_PASSAGE:_

ETFS, on a supplemental basis, acknowledges that, absent ETFS’ solicitation in connection with the 2024 Annual Meeting, Messrs. Steinberg, Neuger and Bossone receiving a significant number of “AGAINST” votes would not necessarily be a “clear and unequivocal message to the Board that they must appoint an independent financial advisor to examine strategic alternatives.” However, ETFS respectfully submits to the Staff that it is specifically because ETFS is running a ‘vote against’ campaign against these three directors, who occupy significant leadership positions on the Board, as a referendum on the Company appointing an independent financial advisor to examine strategic alternatives that, depending on the level of votes that are actually cast “AGAINST” the re-election of such directors by stockholders, stockholders would be sending a “clear and unequivocal message to the Board that they must appoint an independent financial advisor to examine strategic alternatives.”

 

April 30, 2024

Page 5

Quorum, page 17

6.We note the disclosure here that brokers may have discretionary authority to vote shares on the proposal to ratify the appointment of Ernst & Young. However, the Company's proxy statement indicates that where brokers receive your proxy materials and because this is considered a contested solicitation for these purposes, no routine matters exist on the card for brokers receiving your materials. Please revise or advise.

ETFS acknowledges the Staff’s comment and has revised the Proxy Statement accordingly. Please see page 17 of the Proxy Statement.

Solicitation of Proxies, page 19

7.Your disclosure states that the solicitation of proxies will be made by, among other people, certain employees of ETFS. Please describe the class or classes of employees to be so employed, and the manner and nature of their employment for such purpose. Refer to Item 4(b)(2) of Schedule 14A.

_INSTRUCTIONS TO FOLLOW:_ According to the passage on the ETFS proxy solicitation, which three directors is ETFS running a "vote against" campaign against?

_DATA SUPPLIED:_
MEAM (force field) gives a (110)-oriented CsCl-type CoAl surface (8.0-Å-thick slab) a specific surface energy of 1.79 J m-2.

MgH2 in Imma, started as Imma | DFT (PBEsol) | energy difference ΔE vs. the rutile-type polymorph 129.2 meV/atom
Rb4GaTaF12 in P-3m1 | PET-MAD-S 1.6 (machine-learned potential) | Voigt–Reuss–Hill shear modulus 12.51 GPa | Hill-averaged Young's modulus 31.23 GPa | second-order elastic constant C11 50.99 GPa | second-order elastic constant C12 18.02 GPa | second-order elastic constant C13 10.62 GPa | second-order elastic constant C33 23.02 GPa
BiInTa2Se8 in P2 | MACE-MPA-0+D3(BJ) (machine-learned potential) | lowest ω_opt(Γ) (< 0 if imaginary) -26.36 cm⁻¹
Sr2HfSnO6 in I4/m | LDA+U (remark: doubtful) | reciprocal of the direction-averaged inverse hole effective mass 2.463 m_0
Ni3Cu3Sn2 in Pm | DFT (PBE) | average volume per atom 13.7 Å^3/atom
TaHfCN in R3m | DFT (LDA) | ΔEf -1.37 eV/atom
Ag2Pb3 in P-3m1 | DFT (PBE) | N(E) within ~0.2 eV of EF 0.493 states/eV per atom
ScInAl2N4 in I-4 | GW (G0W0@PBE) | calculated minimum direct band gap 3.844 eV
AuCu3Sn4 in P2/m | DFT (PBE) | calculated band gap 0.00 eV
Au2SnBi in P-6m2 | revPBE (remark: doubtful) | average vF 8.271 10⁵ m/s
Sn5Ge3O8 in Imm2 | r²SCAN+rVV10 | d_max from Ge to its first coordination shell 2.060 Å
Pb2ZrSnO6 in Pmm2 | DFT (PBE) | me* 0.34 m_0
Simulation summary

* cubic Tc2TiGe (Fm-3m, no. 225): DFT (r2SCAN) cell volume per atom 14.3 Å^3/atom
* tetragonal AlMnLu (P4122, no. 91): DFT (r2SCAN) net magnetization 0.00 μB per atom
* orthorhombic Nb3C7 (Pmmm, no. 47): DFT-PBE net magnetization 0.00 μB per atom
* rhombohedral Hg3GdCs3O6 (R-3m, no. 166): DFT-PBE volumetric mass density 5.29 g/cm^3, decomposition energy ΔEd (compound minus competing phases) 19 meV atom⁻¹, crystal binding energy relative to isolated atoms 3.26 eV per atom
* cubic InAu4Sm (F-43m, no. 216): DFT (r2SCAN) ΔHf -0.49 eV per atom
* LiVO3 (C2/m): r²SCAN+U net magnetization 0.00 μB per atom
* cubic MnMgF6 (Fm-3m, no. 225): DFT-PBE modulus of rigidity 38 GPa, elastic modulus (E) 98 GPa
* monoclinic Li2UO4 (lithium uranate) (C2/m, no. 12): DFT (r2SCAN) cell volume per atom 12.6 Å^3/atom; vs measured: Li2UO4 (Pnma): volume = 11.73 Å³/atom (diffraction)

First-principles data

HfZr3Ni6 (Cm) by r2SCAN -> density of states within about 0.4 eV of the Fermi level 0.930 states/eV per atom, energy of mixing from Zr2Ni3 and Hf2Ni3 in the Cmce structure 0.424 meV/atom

_EXERCISE RESULT:_ Messrs. Steinberg, Neuger and Bossone